Hand:     a/cl/g/in/th/m/p/o/u/y
Deck:     n
Score:    58
Complete: True
Words:    ['cl/o/th', 'm/u/n/g', 'p/in/y']
Pick up:  n
Drop:     a

Inference Service

AzureML has a few different ways that you can deploy a model for inference. This notebook shows the flow and interaction with a local, ACI (Azure Container Instance) and AKS (Azure Kubernetes Service) deployed AzureML service. 

The pattern is very similar to what we did for training: define an environment, write a scoring script, deploy.

The dependencies for the environment are similar to those used for training but we can use icevision[inference] instead of icevision[all] to reduce the size a bit. Plus we need to add pygtrie for the prefix tree code. I did hit on a problem here though that might help people out. I wanted to use a CPU Ubuntu 18.04 base image but for some reason it threw errors about a missing library. Thankfully the AzureML SDK allows you to specify an inline dockerfile so we can add the missing library:
Note that we're defining the scoring script, score.py, in the InferenceConfig. This contains two functions which you need to define: init() and run(). In the init() function you load the model and any other initialization, then run() is called every time a request comes in through the web server.
To consume the service you just need to know the service_uri and optionally the access key.
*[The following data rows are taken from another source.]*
First-principles data

Formula	Symmetry	System	observed	Functional	Result
Zr2Ti3Ge4	P21/c	(100) surface	-	r2SCAN meta-GGA	surface energy σ 1.75 J/m2
wurtzite-stannite Cu2CdGeS4	#31	-	band gap 2.05 eV (orthorhombic)	an optimally tuned hybrid with spin-orbit coupling	calculated band-gap energy 1.85 eV
ThNF	#166	-	-	r²SCAN+rVV10	ρ 9.41 g/cm^3; energy above the convex hull of competing phases -118 meV per atom; atomization energy per atom 7.15 eV atom⁻¹
Ti5TaC3	#12	-	-	r2SCAN meta-GGA	enthalpy of formation -0.73 eV atom⁻¹
Sc3Os2Tl	P4/mmm	-	-	r2SCAN meta-GGA	net magnetization 0.00 μB/atom
Ni8TiSn7(BO3)16	R-3	-	-	r²SCAN+U	shear elastic modulus 93 GPa; Young's modulus 237 GPa
Ti6CO2 (11-21)	#162	-	-	DFT (PBEsol)	work function φ 3.73 eV
AuInSe2	#121	-	-	r2SCAN meta-GGA	shear elastic modulus 9 GPa; Young's modulus 23 GPa
HgSbAs	#160	-	-	r²SCAN+rVV10	shear elastic modulus 10 GPa; Young's modulus 26 GPa
Ti3Ta2B6 (010)	#65	-	-	r2SCAN meta-GGA	E_ads(H) from r2SCAN -1.17 eV
Ti5GaSb2 (112)	#140	-	-	r2SCAN meta-GGA	surface energy σ 1.73 J/m2
Ti3ReTc2 (103)	#123	slab: large	-	r2SCAN meta-GGA	E_ads(F) from r2SCAN -2.282 eV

Calculated properties

hexagonal AlLaO<sub>3</sub> (#194) | DFT-PBE | energy relative to the I4/mcm structure 218.0 meV/atom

You can get these from the portal or by calling get_keys() and grabbing the service_uri property from the service object returned when you call Model.deploy(). The gist below shows deploying to AKS and getting those properties:
Note I'm referring here to an inference cluster named jb-inf which I previously set up through the portal.

Finally we can call the web service and get the results. The scoring script takes a json payload with base64 encoded images for the hand and the deck and a hint for the number of cards in the hand:

Serverless

The inference service through AKS is great for serious usage but it's not a cost effective way to host a hobby service. Your AKS cluster can scale down pretty low but it can't go to zero. Therefore you'd be paying for 24x7 uptime even if no one visits the site for months! This is where serverless can really shine. Azure Function Apps on the Consumption Plan can scale to zero and you only pay for the time when your functions are running. On top of this there's a significant level of free tier usage per month before you would have to start paying anyway. I haven't paid a cent yet!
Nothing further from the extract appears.